Video of the Week: Tilly Norwood by Particle6
- Mal McCallion

- Oct 3
- 2 min read
Updated: Oct 4
What was it like, do you imagine, when the Luddites first saw the Spinning Jenny? How visceral was the reaction of the navigators as train tracks were lain alongside their canals?
You don't have to imagine anymore - you can just see what actors (joined by many other creatives who see this as the canary flying into their own coalmine) have said about Tilly Norwood. As you can see from the Video of the Week (VOTW) above, she's a pretty unassuming mid-20's 'talent' in the midst of being pushed hard as the Next Big Thing.
In reality, she has no reality - she's an AI that is causing all manner of humans, renowned for controlling their emotions on film (Emily Blunt, the entire actors' union Sag-Aftra for example), to lose their collective shit. Following Tilly's unveiling at the Zurich Film Festival, much print and airtime was also devoted to collective pearl-clutching and hand-wringing about how this is the end of acting.
Glorious self-interest is, of course, a natural human trait that has propelled billions to try and protect their particular specialism (cf the fossil fuel industry v renewables, cab drivers v Uber, record labels v Apple Music) almost always headlining the observable negatives versus the yet-to-be-experienced positives. Of course we still want to see Jeremy Allen White moodily mooching about Chicago as 1982 Springsteen in 'Deliver Me From Nowhere' or Blunt herself in 'The Smashing Machine' with The Rock - and we still will. Acting isn't dying, just like musicianship didn't die with the synthesiser and electric guitar.
Instead, many other people will be able to express their creative ideas without having to be hamstrung by super-expensive humans. They won't have to distribute via ruthlessly choosy film studios. Those things will still go on and will still be adored or hated as before. But you can't halt the march of progress, just because you don't like this particular tech as opposed to one that came before.
The real analogy is, of course, between a film actor and a stage actor. When the movies and the talkies started to take hold with the incredible inventions associated with cinema, I imagine the (real?) actors in (real?) theatres were absolutely livid. Why would punters go to a variable-quality, awkwardly-staged play when they could watch a script-perfect film shot in beautiful locations that truly transported you from your mundane existence? With popcorn??

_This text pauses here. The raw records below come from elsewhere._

Relaxed surfaces of ZnNi5Ir2 (P4/mmm)

Miller indices refer to the conventional cell with roughly a = 5.1 Å, c = 3.6 Å. A slab's termination, or an adsorbate's site, needn't be the most stable one. Unless it was free, the lattice is the bulk crystal's, which may come from another functional.

A (201) slab (10 Ir, 25 Ni and 5 Zn atoms, net moment 26.4 μB), relaxed in r2SCAN:
40
Lattice="5.13 0 0 0 8.882 0 0 0 22.7703" pbc="T T F"
Zn 0 5.961 7.082
Ir 0 1.505 7.238
Ni 2.565 1.464 7.249
Ni 1.302 8.18 7.228
Ni 3.828 8.18 7.228
Ni 1.339 3.66 7.271
Ni 3.791 3.66 7.271
Ir 2.565 5.931 7.263
Zn 0 0.011 9.322
Ir 2.565 0.008 9.29
Ni 1.308 2.235 9.274
Ni 3.822 2.235 9.274
Ni 2.565 4.431 9.288
Ir 0 4.456 9.267
Ni 1.317 6.638 9.329
Ni 3.813 6.638 9.329
Ni 1.33 5.199 11.338
Ni 3.8 5.199 11.338
Ni 1.33 0.714 11.432
Ni 3.8 0.714 11.432
Zn 0 2.956 11.385
Ir 2.565 2.956 11.385
Ir 0 7.397 11.385
Ni 2.565 7.397 11.385
Zn 0 5.902 13.449
Ni 1.317 8.156 13.441
Ni 3.813 8.156 13.441
Ir 0 1.456 13.504
Ni 2.565 1.482 13.482
Ni 1.308 3.678 13.496
Ni 3.822 3.678 13.496
Ir 2.565 5.905 13.481
Ni 1.339 2.252 15.5
Ni 3.791 2.252 15.5
Ir 0 4.407 15.532
Ni 2.565 4.448 15.521
Ni 1.302 6.614 15.543
Ni 3.828 6.614 15.543
Ir 2.565 8.863 15.507
Zn 0 8.834 15.689

A (100) slab (8 Ir, 20 Ni and 4 Zn atoms, net moment 21.4 μB), relaxed in r2SCAN:
32
Lattice="5.13 0 0 0 7.2507 0 0 0 24.58" pbc="T T F"
Zn 0 0 7.17
Ir 2.565 0 7.332
Ni 1.337 1.82 8.541
Ni 3.793 1.82 8.541
Ni 1.337 5.431 8.541
Ni 3.793 5.431 8.541
Ir 0 3.625 9.609
Ni 2.565 3.625 9.684
Ir 0 0 9.76
Ni 2.565 0 9.783
Ni 1.316 1.825 10.99
Ni 3.814 1.825 10.99
Ni 1.316 5.425 10.99
Ni 3.814 5.425 10.99
Zn 0 3.625 12.243
Zn 0 0 12.337
Ir 2.565 0 12.302
Ir 2.565 3.625 12.278
Ni 1.316 1.8 13.59
Ni 3.814 1.8 13.59
Ni 1.316 5.451 13.59
Ni 3.814 5.451 13.59
Ir 0 3.625 14.82
Ni 2.565 3.625 14.797
Ni 2.565 0 14.896
Ir 0 0 14.971
Ni 1.337 1.806 16.039
Ni 3.793 1.806 16.039
Ni 1.337 5.445 16.039
Ni 3.793 5.445 16.039
Ir 2.565 3.625 17.248
Zn 0 3.625 17.41

A (101) slab (8 Ir, 20 Ni and 4 Zn atoms, net moment 21.6 μB), relaxed in r2SCAN with the first 12 atoms held:
32
Lattice="5.13 0 0 0 6.2817 0 0 0 25.3961" pbc="T T F"
Ni 1.328 2.054 10.887
Ni 3.802 2.054 10.887
Zn 0 4.185 11.601
Ir 2.565 4.185 11.601
Ni 1.328 0.034 12.315
Ni 3.802 0.034 12.315
Ir 0 2.09 13.081
Ni 2.565 2.09 13.081
Ni 1.328 4.146 13.848
Ni 3.802 4.146 13.848
Zn 0 6.277 14.562
Ir 2.565 6.277 14.562
Ni 2.565 4.19 7.346
Ir 0 4.273 7.278
Ni 1.355 6.191 7.991
Ni 3.775 6.191 7.991
Zn 0 2.047 8.469
Ir 2.565 2.039 8.599
Ni 1.3 4.181 9.396
Ni 3.83 4.181 9.396
Ir 0 0.044 10.144
Ni 2.565 6.263 10.162
Ni 1.309 2.116 15.262
Ni 3.821 2.116 15.262
Ir 0 4.187 16.031
Ni 2.565 4.213 16.043
Ni 1.314 6.252 16.82
Ni 3.816 6.252 16.82
Ir 2.565 2.061 17.425
Zn 0 1.945 17.615
Ni 1.298 4.078 18.092
Ni 3.832 4.078 18.092

A (110) slab (6 Ir, 15 Ni and 3 Zn atoms, net moment 16 μB), relaxed in r2SCAN with the first 8 atoms held:
24
Lattice="3.6254 0 0 0 7.2549 0 0 0 23.4533" pbc="T T F"
Zn 0 0 10.787
Ni 1.813 1.878 10.787
Ni 0 3.627 10.787
Ni 1.813 5.376 10.787
Ni 1.813 3.627 12.536
Ir 0 1.814 12.601
Ir 0 5.441 12.601
Ni 1.813 0 12.666
Zn 0 3.627 7.085
Ni 0 0 7.299
Ni 1.813 1.775 7.282
Ni 1.813 5.48 7.282
Ir 0 1.831 8.941
Ir 0 5.424 8.941
Ni 1.813 0 8.953
Ni 1.813 3.627 9.019
Ni 1.813 1.772 14.437
Zn 0 3.627 14.405
Ni 1.813 5.483 14.437
Ni 0 0 14.458
Ni 1.813 0 16.116
Ir 0 1.828 16.226
Ni 1.813 3.627 16.192
Ir 0 5.427 16.226
Relaxed structures from a DFT study of the fcc Ir(111) / Al-terminated θ-CuAl2(110) junction

They can include metastable forms and reference structures, such as a clean host or a free molecule. Learned potentials proposed many of the starting structures, and made any amorphous part.

The stack (Al10Cu6Ir15), relaxed in r2SCAN under constraints:
31
Lattice="4.7921 0 0 -2.4336 4.128 0 0 0 34" pbc="T T F"
Ir 0.776 1.358 6.5
Ir 3.159 2.734 6.5
Ir 0.751 4.11 6.5
Ir 3.972 1.361 8.703
Ir 1.564 2.737 8.703
Ir -0.845 4.113 8.703
Ir 0.005 0.009 10.881
Ir 2.384 1.357 10.883
Ir -0.041 2.742 10.882
Ir 0.797 1.395 13.102
Ir 3.14 2.764 13.07
Ir 0.787 4.108 13.07
Ir 3.917 1.366 15.216
Ir -0.812 4.068 15.216
Ir 1.558 2.728 15.9
Al 0.383 0.671 17.193
Cu 2.778 0.663 17.533
Cu -0.84 2.73 17.533
Al 1.56 2.733 18.48
Al 3.996 1.343 19.704
Al -0.874 4.125 19.705
Al 1.565 2.739 21.119
Cu 2.779 0.676 21.833
Cu -0.83 2.738 21.832
Al 0.386 0.676 22.625
Al 2.727 2.076 23.973
Al 0.403 3.403 23.973
Al 0.386 0.676 25.321
Cu 2.782 0.676 26.121
Cu -0.831 2.74 26.121
Al 1.565 2.74 26.921

The stack (Al10Cu6Ir15), relaxed in r2SCAN under constraints:
31
Lattice="4.7921 0 0 -2.4336 4.128 0 0 0 34" pbc="T T F"
Ir 0.776 1.358 6.5
Ir 3.159 2.734 6.5
Ir 0.751 4.11 6.5
Ir 3.972 1.361 8.703
Ir 1.564 2.737 8.703
Ir -0.845 4.113 8.703
Ir 2.384 1.38 10.886
Ir -0.022 2.729 10.877
Ir 2.342 4.12 10.881
Ir 0.803 1.339 13.109
Ir -1.602 2.756 13.065
Ir 0.733 4.108 13.072
Ir 3.925 1.393 15.214
Ir 1.592 2.808 15.214
Ir 1.587 0.028 15.913
Al 0.375 2.084 17.211
Cu 3.981 0.026 17.531
Cu 2.77 2.093 17.512
Al 1.59 0.026 18.475
Al -0.828 1.408 19.691
Al 1.573 2.772 19.69
Al 1.593 0.026 21.101
Cu 3.991 0.026 21.812
Cu 0.375 2.092 21.81
Al 2.773 2.091 22.597
Al 0.432 0.691 23.945
Al 0.322 3.491 23.945
Al 2.773 2.091 25.292
Cu 3.99 0.027 26.093
Cu 0.377 2.091 26.093
Al 1.594 0.027 26.893

The stack (Al10Cu6Ir15), relaxed in r2SCAN under constraints:
31
Lattice="4.7921 0 0 -2.4336 4.128 0 0 0 34" pbc="T T F"
Ir 0.776 1.358 6.5
Ir 3.159 2.734 6.5
Ir 0.751 4.11 6.5
Ir 3.972 1.361 8.703
Ir 1.564 2.737 8.703
Ir -0.845 4.113 8.703
Ir 2.378 1.366 10.884
Ir -0.035 2.736 10.871
Ir 2.35 4.111 10.871
Ir 3.164 0.026 13.063
Ir 0.824 1.362 13.063
Ir 3.148 2.714 13.102
Ir -0.027 0.074 15.215
Ir 0.052 2.767 15.215
Ir 2.398 1.401 15.935
Al -1.217 3.461 17.187
Cu 0.007 1.404 17.538
Cu 1.18 3.472 17.538
Al 2.398 1.402 18.491
Al 0.04 0.009 19.712
Al -0.039 2.791 19.712
Al 2.394 1.394 21.127
Cu -0.003 1.395 21.841
Cu 1.179 3.458 21.841
Al -1.219 3.457 22.632
Al 3.555 0.73 23.98
Al 1.232 2.057 23.98
Al -1.219 3.457 25.328
Cu -0.003 1.393 26.128
Cu 1.177 3.457 26.128
Al 2.394 1.393 26.928

One of the parted halves (Ir15), relaxed in r2SCAN with the first 6 atoms held:
15
Lattice="4.7921 0 0 -2.4336 4.128 0 0 0 34" pbc="T T F"
Ir 0.776 1.358 6.5
Ir 3.159 2.734 6.5
Ir 0.751 4.11 6.5
Ir 3.972 1.361 8.703
Ir 1.564 2.737 8.703
Ir -0.845 4.113 8.703
Ir 2.381 1.368 10.893
Ir -0.028 2.744 10.893
Ir 2.356 4.119 10.893
Ir 0.788 1.373 13.095
Ir -1.62 2.75 13.095
Ir 0.763 4.125 13.095
Ir 1.605 0.004 15.244
Ir -0.806 1.381 15.244
Ir 1.58 2.758 15.244

One of the parted halves (Al10Cu6), relaxed in r2SCAN with the first 7 atoms held:
16
Lattice="4.7921 0 0 -2.4336 4.128 0 0 0 34" pbc="T T F"
Al 0.386 0.676 22.625
Al 2.727 2.076 23.973
Al 0.403 3.403 23.973
Al 0.386 0.676 25.321
Cu 2.782 0.676 26.121
Cu -0.831 2.74 26.121
Al 1.565 2.74 26.921
Al 0.396 0.679 17.054
Cu 2.791 0.678 17.578
Cu -0.822 2.743 17.577
Al 1.573 2.742 18.316
Al 1.569 0.004 19.716
Al -0.79 1.351 19.716
Al 1.567 2.74 21.049
Cu 2.783 0.676 21.843
Cu -0.829 2.74 21.845

Relaxed structures: SnS2

In SnS2, one Sn atom in 8 was replaced by Al, In or Bi. All runs used one cell of 24 atoms, in which the atoms and the lattice relaxed.

SnS2 (I41/amd), relaxed in PBE (Quantum ESPRESSO):
{"group": "I4_1/amd", "origin": 2, "cell": {"a": 7.46, "c": 10.538}, "sites": [["S", "16h", 0, 0.0066, 0.7532], ["Sn", "8c", 0, 0, 0]]}

Al substituting for Sn in SnS2 (I41/amd), 1 in 8, relaxed in PBE (Quantum ESPRESSO):
{"group": "P2/m", "cell": {"a": 7.325, "b": 7.44, "c": 10.481, "beta": 91.44}, "sites": [["Al", "1d", 0.5, 0, 0], ["S", "2m", 0.0071, 0, 0.7516], ["S", "2m", 0.4984, 0, 0.2346], ["S", "2n", 0.0102, 0.5, 0.7478], ["S", "2n", 0.4946, 0.5, 0.2506], ["S", "4o", 0.2506, 0.2545, 0.5049], ["S", "4o", 0.262, 0.2345, 0.9997], ["Sn", "1a", 0, 0, 0], ["Sn", "1f", 0, 0.5, 0.5], ["Sn", "1h", 0.5, 0.5, 0.5], ["Sn", "4o", 0.2578, 0.2494, 0.7549]]}

In substituting for Sn in SnS2 (I41/amd), 1 in 8, relaxed in PBE (Quantum ESPRESSO):
{"group": "P2/m", "cell": {"a": 7.52, "b": 7.391, "c": 10.588, "beta": 90.94}, "sites": [["In", "1a", 0, 0, 0], ["S", "2m", 0.0123, 0, 0.7489], ["S", "2m", 0.4967, 0, 0.7534], ["S", "2n", 0.0107, 0.5, 0.7449], ["S", "2n", 0.4956, 0.5, 0.7451], ["S", "4o", 0.25, 0.2558, 0.5029], ["S", "4o", 0.2557, 0.2464, 0.9936], ["Sn", "1d", 0.5, 0, 0], ["Sn", "1f", 0, 0.5, 0.5], ["Sn", "1h", 0.5, 0.5, 0.5], ["Sn", "4o", 0.2527, 0.2484, 0.7493]]}

Bi substituting for Sn in SnS2 (I41/amd), 1 in 8, relaxed in PBE (Quantum ESPRESSO):
{"group": "P2/m", "cell": {"a": 7.551, "b": 7.446, "c": 10.642, "beta": 91.27}, "sites": [["Bi", "1a", 0, 0, 0], ["S", "2m", 0.0168, 0, 0.7401], ["S", "2m", 0.4975, 0, 0.7547], ["S", "2n", 0.0151, 0.5, 0.7442], ["S", "2n", 0.4971, 0.5, 0.7441], ["S", "4o", 0.2502, 0.2573, 0.5024], ["S", "4o", 0.2651, 0.253, 0.9922], ["Sn", "1d", 0.5, 0, 0], ["Sn", "1f", 0, 0.5, 0.5], ["Sn", "1h", 0.5, 0.5, 0.5], ["Sn", "4o", 0.2566, 0.2496, 0.7464]]}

CGI already decorates these films to make the aforementioned actors and their films better. Distribution via streaming platforms enables them to reach different audiences too. They have - as have we all - benefitted handsomely from advances in technology, but it only seems like the ones that don't play into their wallets positively that are found to be 'the end of acting.'
I, for one, can't wait to see the first AI full-length film. It doesn't matter if it stars Tilly Norwood or anyone else - because I know that the level of human expertise required to produce something like it will be extraordinary.